* Work instructions
Using the sermon outline on the great adventure, decide whether each statement agrees with it. Reply yes or no to each one and quote the deciding words exactly.
(a) The newspaper advertisement offered high pay.
(b) The advertisement attracted thousands of respondents.
(c) The angel told Joseph to flee to Egypt.

* Text block
Summary: In the great adventure, God does not promise us that there will not be problems along the way, but He does promise to be with every step.
The Great Adventure
Text: Matt. 2:13-23
1. Illustration: The following ad once appeared in a London newspaper: "Men wanted for hazardous journey. Small wages, bitter cold, long months of complete darkness, constant danger, safe return doubtful." The ad was signed by Sir Ernest Shackleton, Antarctic explorer. Amazingly, the ad drew thousands of respondents, eager to sacrifice everything for the prospect of meaningful adventure.
2. There is no more meaningful adventure than the Christian life. Jesus promised His followers:
3. Illustration: Started out this morning in the usual way
Chasing thoughts inside my head of all I had to do today
Another time around the circle try to make it better than the last
I opened up the Bible and I read about me
Said I’d been a prisoner and God’s grace had set me free
And somewhere between the pages it hit me like a lightning bolt
I saw a big frontier in front of me and I heard somebody say "let’s go"!
Saddle up your horses we’ve got a trail to blaze
Through the wild blue yonder of God’s amazing grace
Let’s follow our leader into the glorious unknown
This is a life like no other - this is The Great Adventure
Come on get ready for the ride of your life
Gonna leave long faced religion in a cloud of dust behind
And discover all the new horizons just waiting to be explored
This is what we were created for (From the song "The Great Adventure," by Steven Curtis Chapman)
4. In this great adventure:
• God calls us to step out in faith
• God promises to protect us along the way
• God will brings us to our destination
Proposition: In the great adventure, God does not promise us that there will not be problems along the way, but He does promise to be with every step.
Transition: First, we see that...
I. God Calls Us to Step Out in Faith (13-15)
A. The Lord Appeared to Joseph
1. After the wise men left, "an angel of the Lord appeared to Joseph in a dream, saying, "Arise, take the young Child and His mother, flee to Egypt, and stay there until I bring you word; for Herod will seek the young Child to destroy Him."

* Information provided
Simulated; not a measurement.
{"title": "Cl₂ breaking the last Si–Si back bond of (*Si)SiCl₃, on Si(111), with one H on each top Si atom", "sort": "cleavage of the last back bond", "process": "chemical etching, by neutral molecules or atoms in a vacuum, with no ions, light or solvent", "equation": "(*Si)SiCl₃ + Cl₂(g) → *SiCl + SiCl₄(g)", "notation": "A star marks an atom that is bound to the rest of the solid, a dot a dangling bond, and (g) one molecule or atom in the gas.", "surface": "Si(111), with one H on each top Si atom. In place of one H, a further Si atom with Cl, Cl and Cl was bound to the surface.", "molecules": ["Cl₂, chlorine"], "series": [{"series": "A molecule breaks one of a surface atom's bonds (the proton's relay: none; the surface: Si(111), with one H on each top Si atom; the site: 1; the bond: to *Si (a back bond); the atom's end groups: Cl₃; the atom's bonds to the solid: 1; the added atom: Si)", "what_changes": "the etchant", "here": "Cl₂"}, {"series": "A molecule breaks one of a surface atom's bonds (the etchant: X₂; the proton's relay: none; the surface: Si(111), with one H on each top Si atom; the site: 1; the bond: to *Si (a back bond); the atom's end groups: X₃; the atom's bonds to the solid: 1; the added atom: Si)", "what_changes": "the halogen X", "here": "Cl"}], "method": {"slab": "The slab was cut from the bulk crystal, with 3 bilayers and an H-capped back. The lowest bilayer and its H are held. For this record DFT relaxed all but the 27 held atoms of the slab's 75 (Si₅₅H₁₇Cl₃), in a periodic cell of 11.53 by 11.53 Å at 120° (1.15 nm²) that is 27.5 Å high.", "dft": "Plane-wave PAW DFT, with a cutoff of 510 eV (around which the plane waves fade out), a 2×2 mesh of k-points shifted from Γ by 0.5 and 0.5 of a step, Gaussian smearing of 0.01 eV and a dipole correction. Each gas is one molecule in a box, at the same cutoff. Structures were converged on r²SCAN+rVV10's own forces, to 0.03 eV/Å unless a doubt says otherwise, by our optimiser, in which a learned potential only chooses the next point. Each energy is then a single point with a search for lower electronic states, magnetic ones included. The values in HSE06-D3(BJ), rev-vdW-DF2 and RPBE are such single points on r²SCAN+rVV10's structures, and not those methods' own minima or saddles. RPBE has no dispersion term, so can put a state that dispersion binds, as it does a large adsorbed molecule, far too high.", "search": "Paths were searched with the potential PET-MAD (PET-MAD-S 1.6, learned from r²SCAN without spin), with D3(BJ) added. From 1 choice of reacting atoms it relaxed 80 poses with the bonds half made, tried to climb from 2 of them to saddles, and drove the bonds from 26 other starts, and found 0 paths. One of the lowest paths was then tried in DFT. Each saddle has a negative curvature in DFT, and was followed down on both sides. A lower path, or another reaction altogether, may exist. Any barrier between the gas and the path's start wasn't searched for in DFT. Beside those counts, a second search from 22 new starts, with another learned potential, offered DFT one further path. The path that is given came from it. Paths that begin after some other reaction were refused. The lowest product was also sought by a second search, from new starts.", "clusters": "A value “on a cluster” is the slab's in HSE06-D3(BJ), plus the named method's less HSE06-D3(BJ)'s on H9Cl5Si5, which is cut from each structure around the reacting atoms, with H on its 9 cut bonds. A gas is its own cluster. Those runs are the DFT code's, all-electron and scalar-relativistic, with the functionals in x2c-TZVPPall with added diffuse functions, and with no counterpoise correction. CCSD(T) is on restricted Hartree–Fock orbitals, with a frozen core and frozen natural orbitals, in x2c-TZVPPall, and MP2 adds the step to x2c-QZVPPall with diffuse functions, without extrapolating. Whatever the cluster leaves out, such as most of a molecule's binding by dispersion, stays the hybrid's. As a test of the cut, the change from r²SCAN+rVV10 to HSE06-D3(BJ) in the barrier differs by 0.01 eV between cluster and slab, or 1% of that value.", "zero_point_terms": "They are harmonic, from the vibrations of 10 atoms at and around the reacting bonds, with all the others held.", "warnings": "The optimiser's points go through the program's interface for dynamics, which can warn of a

* Result
(a) No: "Small wages"
(b) Yes: "the ad drew thousands of respondents"
(c) Yes: "flee to Egypt"